Congressional Black Caucus Members Bring National Listening Tour to ASU

News Date
sewell-townhouse photo

By Hazel Scott

The Congressional Black Caucus (CBC) is sharpening their listening skills by taking to the road to visit historically black colleges and universities (HBCUs) to discuss national issues.

They brought their Listening Tour to Alabama State University on Nov. 1. While here, they held a CBC Town Hall National Listening Tour meeting and a news conference with ASU's President, Dr. Quinton T. Ross Jr. in the Ralph David Abernathy College of Education's auditorium. 

The National Listening Tour is designed to discuss critical issues facing the African-American community and address student concerns. The CBC hopes to tour the more than 100 HBCUs in the country, most of them located in the South. 

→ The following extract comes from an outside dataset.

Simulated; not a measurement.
{"material": "amorphous Al₂O₃ on 4H-SiC", "family": "amorphous insulators on GaN and silicon carbide", "design": {"channel": "4H-SiC", "host": "Al", "guest": null, "share": 0.5, "nitrogen": 0}, "what": "one periodic stack of amorphous Al₂O₃ and 4H-SiC(0001), with two interfaces", "formula": "Al46C120H24O81Si120", "method": "Quenched from the melt with the learned potential PET-MAD, and partly relaxed in r²SCAN with the channel's inner planes held. The barriers use this stack's line-up, HSE06 edges for the channel, and dielectric-dependent PBE0 edges for the vibrating glass. The channel is two mirrored halves, whose backs are capped with hydrogen and face each other across a gap.", "check_against_measurements": {"summary": "Barriers for holes were compared with 18 photoemission values from three groups, mostly of simple oxides on GaN. A change of insulator within one group's values was 0.63 eV off, against 1.03 eV for predicting no change, but among the metal oxides alone it was hardly better than predicting no change. Barriers for electrons failed the same check (1.6 eV off, no better than no change), and oxynitrides, the interface's own dipole and the other properties are unchecked.", "properties": {"barrier for holes": {"bar": "missed, with an error in a change of 0.63 eV, where 0.5 was allowed and predicting no change gives 1.03", "least_change_taken_as_resolved": "0.65 eV"}}, "failed": {"barrier for electrons": "an error in a change of 1.63 eV, against a bar of 0.50 and 1.60 for predicting no change"}}, "caveats": ["The hybrid's gaps of these glasses can miss those of real films by about 2 eV either way. Silica's is 9.9 eV against a measured 8.9 (Afanas'ev and Stesmans, 2000), and MgO's barriers on GaN are 2.3 eV for holes and 0.1 for electrons, against a measured 1.2 and 2.8 (Supardan and colleagues, 2019)."], "caution": "Some of these results are doubtful; see the notes after them.", "against_photoemission": "In this design's mean, the insulator's conduction edge over the channel's valence edge is 1.18 eV below one group's measured value, and the barrier for holes is 1.21 eV above one group's measured value.", "quench_ps": 13.8, "barriers_ev": {"electrons": null, "holes": null}, "r2scan_gap_at_one_k_point_ev": 3.07, "largest_force_left_ev_angstrom": 0.104, "structure_from_learned_potential": {"lattice_angstrom": [[9.228, 5.328, 0.0], [-9.228, 5.328, 0.0], [0.0, 0.0, 44.313]], "sites_fractional": [["Si", 0.0031, 0.5037, 0.6174], ["Si", 0.167, 0.8336, 0.6194], ["Si", 0.0059, 0.0036, 0.6179], ["Si", 0.1653, 0.3334, 0.617], ["Si", 0.3361, 0.672, 0.6186], ["Si", 0.3357, 0.1727, 0.6187], ["Si", 0.5006, 0.4996, 0.6195], ["Si", 0.6657, 0.8309, 0.6197], ["Si", 0.505, 0.0032, 0.6185], ["Si", 0.672, 0.3394, 0.6172], ["Si", 0.8373, 0.6703, 0.6179], ["Si", 0.8346, 0.1726, 0.6192], ["C", 0.169, 0.6697, 0.6042], ["C", 0.3349, 0.0019, 0.606], ["C", 0.169, 0.1692, 0.6031], ["C", 0.3346, 0.5028, 0.6052], ["C", 0.5031, 0.8359, 0.6042], ["C", 0.5032, 0.3358, 0.6041], ["C", 0.6684, 0.6673, 0.6049], ["C", 0.8344, 0.0023, 0.6065], ["C", 0.6688, 0.1703, 0.6041], ["C", 0.8376, 0.5048, 0.6037], ["C", 0.0026, 0.8358, 0.604], ["C", 0.9998, 0.3359, 0.6036], ["Si", 0.1671, 0.6673, 0.5616], ["Si", 0.3334, 0.0002, 0.5623], ["Si", 0.1671, 0.167, 0.5612], ["Si", 0.3338, 0.5007, 0.562], ["Si", 0.5006, 0.8336, 0.5617], ["Si", 0.5003, 0.3337, 0.5616], ["Si", 0.6667, 0.6666, 0.562], ["Si", 0.8332, 0.0003, 0.5624], ["Si", 0.6668, 0.167, 0.5615], ["Si", 0.834, 0.5009, 0.5612], ["Si", 0.0005, 0.8337, 0.5615], ["Si", 0.9996, 0.3335, 0.5613], ["C", 0.1667, 0.5, 0.5475], ["C", 0.3333, 0.8333, 0.5475], ["C", 0.1667, 1.0, 0.5475], ["C", 0.3333, 0.3333, 0.5475], ["C", 0.5, 0.6667, 0.5475], ["C", 0.5, 0.1667, 0.5475], ["C", 0.6667, 0.5, 0.5475], ["C", 0.8333, 0.8333, 0.5475], ["C", 0.6667, 1.0, 0.5475], ["C", 0.8333, 0.3333, 0.5475], ["C", 0.0, 0.6667, 0.5475], ["C", 0.0, 0.1667, 0.5475], ["Si", 0.1667, 0.5, 0.5048], ["Si", 0.3333, 0.8333, 0.5048], ["Si", 0.1667, 1.0, 0.5048], ["Si", 0.3333, 0.3333, 0.5048], ["Si", 0.5, 0.6667, 0.5048], ["Si", 0.5, 0.1667, 0.5048], ["Si", 0.6667, 0.5, 0.5048], ["Si", 0.8333, 0.8333, 0.5048], ["Si", 0.6667, 1.0, 0.5048], ["Si", 0.8333, 0.3333, 0.5048], ["Si", 0.0, 0.6667, 0.5048], ["Si", 0.0, 0.1667, 0.5048], ["C", 0.1667, 0.6667, 0.4905], ["C", 0.3333, 0.0, 0.4905], ["C", 0.1667, 0.1667, 0.4905], ["C", 0.3333, 0.5, 0.4905], ["C", 0.5, 0.8333, 0.4905], ["C", 0.5, 0.3333, 0.4905], ["C", 0.6667, 0.6667, 0.4905], ["C", 0.8333, 0.0, 0.4905], ["C", 0.6667, 0.1667, 0.4905], ["C", 0.8333, 0.5, 0.4905], ["C", 0.0, 0.8333, 0.4905], ["C", 0.0, 0.3333, 0.4905], ["Si", 0.1667, 0.6667, 0.4479], ["Si", 0.3333, 0.0, 0.4479], ["Si", 0.1667, 0.1667, 0.4479], ["Si", 0.3333, 0.5, 0.4479], ["Si", 0.5, 0.8333, 0.4479], ["Si", 0.5, 0.3333, 0.4479], ["Si", 0.6667, 0.6667, 0.4479], ["Si", 0.8333, 0.0, 0.4479], ["Si", 0.6667, 0.1667, 0.4479], ["Si", 0.8333, 0.5, 0.4479], ["Si", 0.0, 0.8333, 0.4479], ["Si", 0.0, 0.3333, 0.4479], ["C", 1.0, 0.5, 0.4339], ["C", 0.1667, 0.8333, 0.4339], ["C", 0.0, 0.0, 0.4339], ["C", 0.1667, 0.3333, 0.4339], ["C", 0.3333, 0.6667, 0.4339], ["C", 0.3333, 0.1667, 0.4339], ["C", 0.5, 0.5, 0.4339], ["C", 0.6667, 0.8333, 0.4339], ["C", 0.5, 1.0, 0.4339], ["C", 0.6667, 0.3333, 0.4339], ["C", 0.8333, 0.6667, 0.4339], ["C", 0.8333, 0.1667, 0.4339], ["Si", 1.0, 0.5, 0.3911], ["Si", 0.1667, 0.8333, 0.3911], ["Si", 0.0, 0.0, 0.3911], ["Si", 0.1667, 0.3333, 0.3911], ["Si", 0.3333, 0.6667, 0.3911], ["Si", 0.3333, 0.1667, 0.3911], ["Si", 0.5, 0.5, 0.3911], ["Si", 0.6667, 0.8333, 0.3911], ["Si", 0.5, 1.0, 0.3911], ["Si", 0.6667, 0.3333, 0.3911], ["Si", 0.8333, 0.6667, 0.3911], ["Si", 0.8333, 0.1667, 0.3911], ["C", 0.1667, 0.6667, 0.3769], ["C", 0.3333, 0.0, 0.3769], ["C", 0.1667, 0.1667, 0.3769], ["C", 0.3333, 0.5, 0.3769], ["C", 0.5, 0.8333, 0.3769], ["C", 0.5, 0.3333, 0.3769], ["C", 0.6667, 0.6667, 0.3769], ["C", 0.8333, 0.0, 0.3769], ["C", 0.6667, 0.1667, 0.3769], ["C", 0.8333, 0.5, 0.3769], ["C", 0.0, 0.8333, 0.3769], ["C", 0.0, 0.3333, 0.3769], ["H", 0.1667, 0.6667, 0.3528], ["H", 0.3333, 0.0, 0.3528], ["H", 0.1667, 0.1667, 0.3528], ["H", 0.3333, 0.5, 0.3528], ["H", 0.5, 0.8333, 0.3528], ["H", 0.5, 0.3333, 0.3528], ["H", 0.6667, 0.6667, 0.3528], ["H", 0.8333, 0.0, 0.3528], ["H", 0.6667, 0.1667, 0.3528], ["H", 0.8333, 0.5, 0.3528], ["H", 0.0, 0.8333, 0.3528], ["H", 0.0, 0.3333, 0.3528], ["Si", 0.0016, 0.5024, 0.0014], ["Si", 0.1645, 0.8311, 0.0007], ["Si", 0.0046, 0.9986, 0.9985], ["Si", 0.1577, 0.3267, 0.9981], ["Si", 0.3299, 0.6689, 0.0002], ["Si", 0.3336, 0.1695, 0.9998], ["Si", 0.4968, 0.4986, 0.9995], ["Si", 0.6595, 0.8269, 0.9986], ["Si", 0.5014, 0.0005, 0.0003], ["Si", 0.6622, 0.3318, 0.9997], ["Si", 0.8303, 0.6682, 0.0011], ["Si", 0.8302, 0.1697, 0.9992], ["C", 0.1655, 0.6674, 0.0156], ["C", 0.333, 0.0008, 0.0131], ["C", 0.1651, 0.1662, 0.0137], ["C", 0.3273, 0.4969, 0.0121], ["C", 0.4988, 0.8331, 0.0145], ["C", 0.4984, 0.3342, 0.0144], ["C", 0.6619, 0.6648, 0.0145], ["C", 0.8325, 0.9988, 0.0105], ["C", 0.6654, 0.1674, 0.0145], ["C", 0.8312, 0.4991, 0.0134], ["C", 0.9996, 0.8341, 0.0149], ["C", 0.9976, 0.3321, 0.0142], ["Si", 0.1666, 0.667, 0.0575], ["Si", 0.3334, 0.0002, 0.0565], ["Si", 0.1663, 0.1667, 0.0566], ["Si", 0.332, 0.4991, 0.056], ["Si", 0.5, 0.8332, 0.0569], ["Si", 0.4998, 0.3336, 0.0569], ["Si", 0.6655, 0.6665, 0.0569], ["Si", 0.8331, 0.9995, 0.0556], ["Si", 0.6666, 0.1669, 0.0569], ["Si", 0.8327, 0.4997, 0.0566], ["Si", 0.0001, 0.8339, 0.0571], ["Si", 0.9998, 0.3329, 0.0568], ["C", 0.1667, 0.5, 0.0709], ["C", 0.3333, 0.8333,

Representing the CBC were U.S. Rep. Terri Sewell (AL-07), the official host of the tour, and the CBC's chairwoman, U.S. Rep. Karen Bass (CA-37). President Ross and Mayor-elect Steven Reed also gave remarks. 

“We are grateful that the CBC representatives have taken the time to come here and talk to our students about those issues facing historically black colleges and universities,” Ross said. “This tour will get ASU students thinking more about how we can best work toward making our country a place where the values we share are front and center.” 

The audience engaged the Members of Congress with questions about student loan debt, funding for HBCUs, voter suppression, and different ways to strengthen HBCUs. 

The tour, Sewell said, is one of several initiatives put forth by lawmakers in their effort to find ways that the federal government can help HBCUs and their students.    

“I have seven HBCUs in my district, and we understand the importance of making sure we have adequate funding and that we provide better opportunities and more resources to our HBCU graduates,” said Sewell. 

Sewell said that funding is the biggest challenge facing HBCUs. 

“What we are finding is that there are a lot of HBCUs teetering on the edge,” said Sewell. “We have to make sure the federal government is providing technical assistance when it comes to the financial end of higher education.”

Bass said that student loan debt is another big issue and that she understands that it is not an issue that is just going to disappear overnight without a concerted effort by Congress. 

“We need to make sure we are setting up future generations for success, not crippling debt,” Bass said. “The fact that Americans owe trillions in student loan debt is a dramatic reminder that student debt is an ever expanding impediment on the young graduates in our country. Students should not leave college with the same amount of debt as a mortgage would cost. This load is too great for our nation’s graduates to bear. We may not solve the student loan crisis, but we are going to try to make it better.” 

To help address this crisis, Bass said that the CBC, along with two other minority caucuses in Congress, is in the process of passing legislation to reauthorize the Higher Education Act. Within that act is the student aid program, federal aid to colleges and oversight of teacher programs.

Bass said to create a more perfect union for black families, we have to listen, involve and mobilize young black leaders.

“The goal is to get students more involved,” Bass said. “To share the importance of becoming more civically engaged and making sure their voices are heard.”  

Bass said one way of participating and getting involved is through an internship in Washington, D.C. 

“There are all sorts of internships. The CBC offers internships, which gives an opportunity to learn about the legislative process and see how government works,” Bass said.

Both Bass and Sewell said the Congressional Black Caucus will continue to make reaching out to young people a priority.

“We know it’s important to invest in the future generation,” Sewell said. “And there is no bigger and better investment than to invest in a mind that goes to an HBCU.”